[DIRECTIONS FOR THIS TASK]
Transcribe only the lines between the first line of the records and the line containing "-1.46 eV atom⁻¹ | - |", inclusive, exactly as written.

[PROVIDED DATA]
Computed values

| compound | space group | case | functional | remark | result | lab value |
|---|---|---|---|---|---|---|
| Sc<sub>2</sub>Se<sub>2</sub>Te | No. 166 | - | DFT-LDA | doubtful: it includes the strain energy of another functional's geometry | formation enthalpy -1.46 eV atom⁻¹ | - |
| WMoS2Se2 | P-6m2 | - | MACE-MPA-0+D3(BJ) (machine-learned potential) | - | polycrystalline shear modulus in the Voigt-Reuss-Hill approximation 38.53 GPa; VRH-averaged elastic modulus E 95.56 GPa; elastic stiffness coefficient c<sub>11</sub> 237.1 GPa; elastic stiffness coefficient c<sub>12</sub> 51.93 GPa; elastic stiffness coefficient c<sub>13</sub> 13.44 GPa; elastic stiffness coefficient c<sub>33</sub> 56.83 GPa | - |
| Ru3NiCuAl3 | Amm2 | +0.5% biaxial strain in the (001) plane | r2SCAN meta-GGA | - | density of states within about 0.2 eV of the Fermi energy 0.893 states/eV per atom | - |
| Sr<sub>3</sub>Co<sub>4</sub>Ga<sub>4</sub> | No. 217 | - | DFT (PBE) | - | magnetic moment per atom 0.15 μ_B/atom | - |
| Cs<sub>2</sub>NaAuCl<sub>6</sub> | No. 139 | - | DFT (PBEsol) | doubtful: it includes the strain energy of another functional's geometry | formation enthalpy -1.32 eV atom⁻¹ | - |
| HfZrSi2O8 | Pmmm | on the lattice of HfTiSi2O8 | HSE06 hybrid DFT | - | calculated smallest direct gap 3.628 eV | - |
| ordered W<sub>0.75</sub>Mo<sub>0.25</sub>Ge<sub>0.75</sub>Si<sub>1.25</sub> | No. 8 | uniaxial strain ε = -1.6% along [001] | DFT (PBE) | - | density of states within about 0.4 eV of the Fermi energy 0.187 states/eV per atom; total energy per atom referenced to zero strain 4.893 meV per atom; uniaxial stress (tension positive) -6.784 GPa | - |
| TiO2 | P42/nmc | - | MACE-MPA-0 (machine-learned potential) | doubtful: the cell is unstable against strain in DFT | elastic stiffness coefficient c<sub>11</sub> 51.49 GPa; elastic stiffness coefficient c<sub>12</sub> 420.4 GPa; elastic stiffness coefficient c<sub>13</sub> 36.61 GPa; elastic stiffness coefficient c<sub>33</sub> 83.24 GPa; elastic stiffness coefficient c<sub>44</sub> -153.2 GPa | - |
| gamma-MgH2 | Pbcn | started as Pbcn | LDA (VWN) | doubtful: it includes the strain energy of another functional's geometry | energy difference ΔE vs. the rutile-type polymorph -2.58 meV per atom | - |
| HfO2 | P42/nmc | -2% biaxial strain in the (001) plane | DFT (PBE) | - | lowest q = 0 optical phonon frequency ν<sub>opt</sub> (minus sign if imaginary) 91.45 cm⁻¹; average high-frequency dielectric constant 5.010; static refractive index n(0) averaged over directions 2.238; birefringence Δn (n<sub>e</sub> − n<sub>o</sub>) -0.076 | unstrained HfO2 (phase not stated): electronic permittivity = 4 (refractive index squared), refractive index = 1.95 (infrared) |
| VLuB₄ | Pbam, No. 55 | - | DFT (PBE) | - | magnetic moment per atom 0.00 μ_B/atom | - |
| Sn<sub>3</sub>SSe<sub>5</sub> | - | 2D slab | DFT (PBE) | doubtful | VBM depth below vacuum 6.18 eV | - |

First-principles data

Compound	Space group	Theory	Calculated E_g (direct) [eV]	Calculated band gap with SOC [eV]	Calculated smallest direct gap including spin–orbit coupling (SOC) [eV]	observed
rhombohedral Ba2BiNbO6	R-3, no. 148	hybrid DFT (HSE06)	3.18	2.74	2.77	Ba2BiNbO6 (double perovskite, R-3): smallest direct gap 3.24 eV (film, UV-vis transmission and reflection), band gap 2.8 eV (film, 300 K, UV-vis-NIR absorption)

Calculated properties

Formula & Space group & System & Method & Remark & Highest optical phonon frequency at Γ [1/cm] & measured \\
\hline
CsZnI3 & Cmc21 & - & DFT-PBEsol & without LO-TO splitting & 196 & - \\
In4As3Sb & R3m & - & DFT-r2SCAN & without LO-TO splitting & 219 & - \\
SrFe2SiP & I4mm & - & MACE-MPA-0 (machine-learned potential) & without LO-TO splitting & 365 & - \\
Sc$_2$Co$_3$Ga & R$\bar{3}$m & at 2.5 GPa & CHGNet 0.3.0 (machine-learned potential) & without LO-TO splitting & 267 & - \\
RbMgInCl6 & P312 & - & DFT-PBEsol & without LO-TO splitting & 301 & - \\
L12 MnNi$_3$ & Pm$\bar{3}$m & -1% uniaxial strain along [110] & PET-OMat-S (machine-learned potential) & without LO-TO splitting & 291 & - \\
Cs3K2AuSb2 & R-3m & +1.2% biaxial strain in the (0001) plane & DFT-r2SCAN & without LO-TO splitting & 161 & - \\
chalcopyrite silver thiogallate & I$\bar{4}$2d & +2.4% uniaxial strain along [110], other dimensions held & DFT-PBEsol & without LO-TO splitting & 341 & unstrained AgGaS2 (I-42d): highest zone-centre phonon = 368.3 cm⁻¹ (E(TO) mode) \\
ferroelectric LiNbO3 & R3c & +2% biaxial strain in the (0001) plane, other dimensions held & DFT-PBEsol & without LO-TO splitting & 865 & unstrained LiNbO3 (R-3): highest zone-centre phonon = 738 cm⁻¹ (powder, Raman scattering) \\
Zn$_4$Si & I$\bar{4}$2m & - & DFT-r2SCAN & without LO-TO splitting & 323 & - \\
WMoS$_4$ & R3m & - & GFN1-xTB (tight binding) & doubtful: it relaxed to a cell whose proportions differ from the given one's by over 8%; without LO-TO splitting & 443 & - \\
Bi$_4$As$_2$TeSe$_3$ & Cm & - & MACE-MPA-0 (machine-learned potential) & without LO-TO splitting & 192 & - \\
Nb$_2$CuGe & P4/mmm & - & MACE-MPA-0 (machine-learned potential) & without LO-TO splitting & 228 & - \\
Sr2NiCuSb2 & P-6m2 & -2.4% biaxial strain in the (0001) plane & DFT-r2SCAN & without LO-TO splitting & 240 & - \\
Ba2HgGe & Fm-3m & on the lattice of Sr2HgGe & DFT (LDA) & without LO-TO splitting & 137 & - \\
MoP & P-6m2 & - & DFT (LDA) & without LO-TO splitting & 416 & highest zone-centre phonon = 409 cm⁻¹ (single crystal, Raman at room temperature) \\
DFT results

DFT (PBEsol) predicts that SrCrF6 (R-3m) has a magnetic moment per atom of 0.25 μB per atom.
AM05 predicts that a (101)-oriented Mn3B2 surface (P4/mbm) (7.7 Å film) has a magnetic moment per atom of 0.64 μB per atom.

[ANSWER AREA]
Computed values

| compound | space group | case | functional | remark | result | lab value |
|---|---|---|---|---|---|---|
| Sc<sub>2</sub>Se<sub>2</sub>Te | No. 166 | - | DFT-LDA | doubtful: it includes the strain energy of another functional's geometry | formation enthalpy -1.46 eV atom⁻¹ | - |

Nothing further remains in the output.